We expected as a result of our negotiated gains that there would be investment in low-emission technologies, but this has not happened and as a result we have seen forest owners leaving the climate change scheme. Some iwi were given forests as part of their Treaty settlement and these were assets with a value of between $20 and $30 per carbon credit. These credits have been reduced in value to as little as $3 per credit, therefore reducing the value of the overall settlements. The loss is expected to be in the hundreds of millions of dollars. This is unacceptable and hapu and iwi should be compensated for these losses, as Maori have a right to have their Treaty settlements protected.

Last month, the Government confirmed they would not intervene to put a fixed price on carbon, despite a possible $600 million Treaty claim from the Climate Change Iwi Leadership Group due to the reduced value of the carbon credits on their forests under the current failed scheme. Iwi Leadership Group spokesman Chris Insley said that a million hectares of Maori land could be planted over the next decade if the Government found a way to stimulate carbon prices.
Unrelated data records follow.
# Estimates from a network trained on simulations for known or invented materials (not calculations)

crystal, symmetry, theory, plasma energy [eV]
Au1 Sc1 Zn4, P6/mmm, ML-DFT-r2SCAN, 5.53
Formula  Theory  Remark  ΔV$_{th}$ [V]
a-SiO$_{2}$/a-HfO$_{2}$ interface with NbO_x interlayer (Nb dose 3.6×10¹⁴ cm⁻²)  ML-r2SCAN meta-GGA  a learned potential made the glass; this method failed a lab check; the HfO2 is largely crystalline  -0.238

{"formula": "orthorhombic SrZnHf2N4", "sg": "Cmcm", "case": "vacancy on the N sublattice (V_N)", "xc": "ML-r²SCAN with HSE06 band edges", "remark": "further charges may be stable", "charge-state transition level (+/0) referenced to the VBM [eV]": 1.67}
{"formula": "roterbärite (BiCuPdSe3)", "case": "Cr dopant on a Cu site (Cr_Cu)", "xc": "ML-r²SCAN with HSE06 band edges", "remark": "further charges may be stable", "charge-state transition level (+/0) referenced to the VBM [eV]": 0.83}
{"formula": "Mg6Si2Sn3GeP12", "sg": "I-4", "case": "Ge vacancy", "xc": "ML-r²SCAN+rVV10 with HSE06 band edges", "remark": "further charges may be stable", "charge-state transition level (+/0) referenced to the VBM [eV]": 0.67}
{"formula": "cubic Ca3SnO", "sg": "Pm-3m", "case": "Br dopant on an O site (Br_O)", "xc": "ML-r²SCAN with HSE06 band edges", "remark": "further charges may be stable", "charge-state transition level (+/0) referenced to the VBM [eV]": 0.29}
{"formula": "cubic InP", "sg": "F-43m", "case": "Se dopant on a P site (Se_P)", "xc": "ML-HSE06", "remark": "further charges may be stable", "charge-state transition level (+/0) referenced to the VBM [eV]": 1.43}
{"formula": "tetragonal CdZn4O5", "sg": "I-4m2", "case": "Dy dopant on a Cd site (Dy_Cd)", "xc": "ML-r²SCAN with HSE06 band edges", "remark": "further charges may be stable; 4f levels left out", "charge-state transition level (+/0) referenced to the VBM [eV]": 1.84}
{"formula": "triclinic Ga2O(PO4)", "sg": "P-1", "case": "S dopant on an O site (S_O)", "xc": "ML-r²SCAN with HSE06 band edges", "remark": "further charges may be stable", "charge-state transition level (+/0) referenced to the VBM [eV]": 1.41}
{"formula": "C7H14O6", "sg": "C2", "case": "O vacancy", "xc": "ML-HSE06", "remark": "further charges may be stable", "charge-state transition level (+/0) referenced to the VBM [eV]": 1.74}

Estimates, from a fitted model

# ML-estimated a-axis lattice constant [Å]; ML-estimated thermal conductivity [W/(m K)]; ML-estimated ΔH_f [eV atom⁻¹]; ML-estimated Young's modulus [GPa]; ML-estimated melting temperature T_m [K]
Ce3NO (Pm-3m): 4.636, 8.9, -2.0, 119, 2026
Mg2Zn3Ag (P63/mmc): 6.093, 64, -0.14, 88, 859
C0.04In0.96N (P63mc): 3.896, 39.9, -0.07, 148, 1607
Hf4NiTl (F-43m): 8.40, 11.5, -0.33, 154, 1714
CsFeC3O3 (Fm-3m): 9.33, 2.63, -1.0, 41.7, 965
Ag10Zn2Sb4S13 (I-43m): 10.34, 0.239, -0.29, 32.7, 853
BaGe3Ca (I4mm): 5.078, 10.7, -0.61, 64, 1278
CsCd0.95Zn0.05Sb (P4/nmm): 4.983, 0.93, -0.46, 29.4, 979
CeSb5 (P6/mmm): 5.681, 7.6, -0.47, 69, 1136
Gd4.4CoMg0.6 (F-43m): 11.44, 1.49, -0.15, 54, 1072
GeH6C2Se (P41212): 9.30, 2.32, -0.09, 11.6, 335
LaSb2IO4 (P4/mmm): 4.020, 1.54, -2.1, 80, 1289
K3SiF7 (P4/mbm): 7.84, 1.23, -3.3, 38.3, 893
Nd2Ni2I (P-6m2): 4.215, 4.04, -0.75, 54, 1372
AsCrFeTi (F-43m): 5.507, 8.6, -0.50, 236, 1609
GdCoPO (P4/nmm): 3.840, 8.4, -2.1, 153, 1807
Eu2V2O7 (Fd-3m): 9.72, 2.89, -3.0, 224, 2062
Dy(FeSi)6 (P6/mmm): 5.526, 5.8, -0.46, 284, 1670
HoRh5 (P6/mmm): 4.927, 30.4, -0.29, 224, 2094
Na2HfSeO6 (P213): 7.49, 2.32, -2.2, 135, 1391
Au0.84Zr0.16 (Fm-3m): 6.62, 20.7, -0.32, 107, 1424
Mn0.94Ge0.85Bi1.74Sb0.25Te5 (P-3m1): 4.311, 0.84, -0.26, 49.0, 865
Cs2AgPrCl6 (Fm-3m): 11.22, 0.411, -2.2, 26.1, 940
Sr2Mg3Cu9Pt7 (P-6): 7.43, 46.7, -0.43, 132, 1321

The Maori Party believes we should be looking at all avenues to encourage emission reduction which also stimulates economic growth.

Last month, the Climate Change Iwi Leadership Group made a number of key statements in their submission to the United Nations Framework Convention on Climate Change. They criticised New Zealand's Biennial Report, stating it failed to recognise that the current policies allow for the emitters to offset their obligations with low-cost credits without the need to reduce emissions. They also highlighted the fact that current policies incentivised major emitters who have purchased cheap Ukrainian Assigned Amount Units (AAUs) while at the same time charging Maori - and indeed New Zealand - householders exorbitant prices for AAUs. In addition, the Ministry for the Environment forecasts a 50 per cent increase in New Zealand's emissions in the next decade.

Maori have rights over large areas of land, are significant players in the primary industry sector and are also leaders in a large range of economic development initiatives. We believe the conditions Maori are facing under the ETS highlight human rights breaches and are also consistent with statements issued in 2011 by the UN Special Rapporteur on the Rights of Indigenous Peoples, who reiterated that indigenous peoples have the right to retain "the capacity for decision-making over their social, political organisation, lands and resources, wider way of life and relationships with the Crown".